A nice walk. What a great idea!

Let's suppose, for a moment, you are beyond the baby and toddler stage because there simply wouldn't be enough space here to deal with the getting ready process. Yup, been there, done that: the failed attempts to leave the house, the tantrums, the sheer exhaustion of it. And that was just trying to get my husband off the sofa, where he was having a sneaky snooze.

So, back to our lovely stroll. Both children are now old enough to dress themselves (in theory at least). I say in theory because it is now half past ten and they are still in their onesies playing on the PlayStation. So, hey, kids! Let's go and get some fresh air! The silence that greets my request tells me I am being ignored, as usual, but I won't be put off, so they stomp upstairs to put some clothes on.

As the minutes tick by I ponder our current situation.

Luckily, we have countryside right on our doorsteps as we now live in the middle of nowhere, so that is a bonus. If we were in London we'd be sitting in traffic for an hour trying to go anywhere on this glorious morning, only to find there were no parking spaces when we arrived because everyone had had the same idea about getting out.

Two boys go into their bedrooms to get dressed but are replaced with a monster known as The Incredible Sulk.

"Why?" wails The Incredible Sulk. "Why do we have to go out?"

Sadly, my two horrors' only interest appears to be a trip to the cinema/ a fast food restaurant or, possibly, both.

A deal is struck. We can go to the cinema tomorrow but only if we get "fresh air" today.

"I hate fresh air!" mutters the eldest, as he pulls on his walking boots. "It stinks."

Meanwhile the youngest is having an epic battle, trying to get his foot into his boot. Has he grown that much since the last time we went for a family walk, oh, about a year ago? Suddenly I flash back to last summer, when we got chased across a field by some bulls. That was quite traumatic.

"Will there be bulls today?" says the eldest, with a worried look in his eye.

Husband is dressed and standing outside, boots on, tapping his watch. He is ready, so why isn't everyone else?
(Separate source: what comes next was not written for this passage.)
A fitted model's guesses for materials that may not exist (not first-principles results):

LaGaO₃/BaGe₀.₂₅Ti₀.₇₅O₃ interface grown on Sr₀.₅Pb₀.₅Zr₀.₇₅Ge₀.₂₅O₃(001) by an ML model of a dielectric-dependent hybrid+SOC (remark: this method failed a lab check) => electron barrier from the first layer into the second -1.91 eV
amorphous Cu₂₅Se₇₅ by ML-r²SCAN (remark: a learned potential made the glass) => static dielectric constant 12.6
(110) Ca₂MgCu₂ surface (Immm) by ML-r²SCAN => work function 2.86 eV
Mn (P6₃/mmc), dilute solid solution of bismuth by ML-r²SCAN => heat of solution from its element 0.93 eV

We set off down the lane and head towards the canal, with the children whingeing all the while. Well, this is lovely, isn't it? To liven things up, I bring along a birdwatching book. We usually have quite a lot of wildlife nearby but on this occasion we see a duck. One measly mallard. I treat its arrival with as much jubilation as the discovery of a dodo but to no avail.

"Can we go home yet?"/ "My legs are tired..."

And so on. So there you have it. What a nice family walk we had.